The suit isn’t the first time Fowley has been accused of sexual assault. Six months after his death in 2015, Runaways bassist Jackie Fox alleged in a Huffington Post article that Fowley raped her. In that same article, Krome, whose legal name is Carrie Mitchell, corroborated Fox’s claim and first detailed her own allegations against him. The suit marks the first time Mitchell has publicly accused Bingenheimer of sexual assault. (Attempts to reach Bingenheimer and the estate of Fowley were not immediately successful.)
Speaking with Rolling Stone about the suit, Mitchell says the allegations have weighed on her for years. In the past, she says, she felt she’d never been taken seriously when she brought up the allegations to confidants.
“You can come to a conclusion or think that something isn’t right, but if you’re speaking on something too soon, a lot of times you’ll get nothing but blowback and you have to wait until the time is right,” Mitchell says. “I never shut up about it. Just nobody wanted to hear it. Nobody seemed to care. We’re still looking at these characters through a lens of glamorization of that era and that scene instead of looking at them through a lens of doing things that are criminal.”
Mitchell claimed that she first met Bingenheimer at age 13 at his club in the early 1970s. Bingenheimer himself gained significant clout in the glam rock scene as the owner of Rodney Binghenheimer’s English Disco on Los Angeles’ Sunset Strip. The club was a popular haunt among rock stars including the Runaways’ own Joan Jett along with Iggy Pop, Led Zeppelin, Keith Moon and many others. But it was arguably as notable as a hub for the teenage girls who also frequented the establishment, including Mitchell. The suit alleges that the club was “notorious for allowing underage kids to come inside.”
Mitchell says her love of music and her desire to break into the industry as a songwriter played a key role in her Disco visits, and that she quickly fell enamored with the scene because of how close to the music it was.

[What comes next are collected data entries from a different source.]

Output of a DFT surrogate for known or invented materials (not calculations).

Calculations on YGe on a ZnO(000-1) substrate with ML-r²SCAN with HSE06 band edges (remark: this method failed a lab check) yield an Ec − EF at the interface of 0.0 eV.
With an ML model of the study of adsorption in HSE06 (starting from r²SCAN's structures), we obtain for a Th2SnO6(110) slab (#136) a ΔE_H* (HSE06) of -0.9 eV.
With ML-r2SCAN, we obtain for TlY4S3 (#194) an elastic shear modulus of 44 GPa.
Calculations on NaCuCrCl6 (#5) with ML-r²SCAN+U+rVV10 (remark: without LO-TO splitting) yield a highest phonon wavenumber at q = 0 (without LO–TO splitting) of 336 cm-1.
With ML-r²SCAN+rVV10 with HSE06 band edges, we obtain for the interface between Co(0001) and MgAl2O4(001) an Ec − EF at the interface of 3.3 eV.
Calculations on Ca2Ga3Cu (#187) with ML-r2SCAN yield a plasma energy ħω_p of 4.7 eV.
Calculations on LiP (#61) with ML-r2SCAN yield a formation energy from the elements of -0.6 eV per atom.
With ML-r²SCAN+rVV10, we obtain for Bi(HSO3)(SO3) (#36) (remark: without LO-TO splitting) a highest phonon wavenumber at q = 0 (without LO–TO splitting) of 3208 cm-1.
With ML-r2SCAN, we obtain for the neutral point defect Vac_Ga in TaWGaPt2 (#59) (in the gallium-rich limit) a defect formation energy of 2.1 eV.
Calculations on Sc9Mn4Si6C3 (#4) with ML-r2SCAN yield a plasma energy ħω_p of 1.2 eV.
With ML-r2SCAN, we obtain for Dy12O16(PO4) (#197) an incompressibility of 139 GPa.
Calculations on a Mn4SiSn3B2Rh10(001) slab (#139) with ML-r2SCAN yield a surface energy per unit area of 1.5 J m-2.
With ML-r²SCAN+rVV10 with HSE06 band edges, we obtain for a ZrTe2 contact to single-layer TiS3 (remark: this method failed a lab check) an Ec − EF at the interface of 0.4 eV.
Calculations on Ni68Mo20Al12 glass with ML-r2SCAN (remark: a learned potential made the glass; the modulus is about 15% above a fully relaxed glass's) yield an elastic modulus of 143 GPa.
Calculations on the neutral point defect Vac_O in BiCuO2 (#194) (in the oxygen-rich limit) with ML-r²SCAN+U yield a defect formation energy of 3.1 eV.
Calculations on amorphous SiO2-TiO2-La2O3 (molar ratio 66.3:28.4:5.3) with ML-r2SCAN (remark: a learned potential made the glass) yield a form. energy of -3.0 eV per atom.
Calculations on a Pb2In3Cl7(100) slab (#36) with ML-r2SCAN yield an ionisation energy of 6.0 eV.
With ML-r²SCAN+rVV10, we obtain for I4/mmm Pt2Si(101) on P-3m1 CaCd2P2(0001) (remark: this method failed a lab check) an interfacial work of separation of 1.5 J m-2.
With ML-r2SCAN, we obtain for a Mg4TiN4(11-20) slab (#160) an ionisation energy of 3.9 eV.
Calculations on the tetragonal ZnF2(100)/rhombohedral KSmS2(10-14) heterointerface with ML-r²SCAN+rVV10 with HSE06 band edges (remark: 4f levels left out) yield a valence band offset of ZnF2 with respect to KSmS2 of -3.4 eV.
Calculations on Mn4Tc5 (#164) with ML-r²SCAN+rVV10 yield a predicted Eg of 0.0 eV.
Calculations on the Nb_Mn + Mn_Nb antisite pair in ScNb2Mn3 (#123) (charge: 0) with ML-r2SCAN yield an antisite pair formation energy (nearby sites) of 0.3 eV.
With ML-r2SCAN, we obtain for a dilute solid solution of scandium in β-W an impurity solution energy relative to its pure element of 0.5 eV.
With ML-r²SCAN+rVV10, we obtain for a Sb(111) slab (#223) an E_vac − EF of 4.5 eV.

“Especially when you’re young and you may not be happy at home, you’re rebelling against your parents, you have a rich fantasy world. I know I did,” she says. “You go to Rodney’s, it was like walking into Oz. I was looking at the posters, the marquee, the people. It was so overwhelming for me, I couldn’t take it all in fast enough. The real side of that was dealing with grown men who had really rampant sexual energy. But I was wearing Wallabees and denim jackets. I was out of place. My motivation was purely creative. I wasn’t interested in men, I was too young.”
The suit alleges that Bingenheimer, who was 28 at the time, started grooming Mitchell “immediately” “to believe they were becoming friends and that she could trust him,” and that at the time she felt “reassured because Bingenheimer often had numerous young girls around him, especially at the nightclub, and she had stayed at his apartment numerous times without any attempts at physical contact with her.”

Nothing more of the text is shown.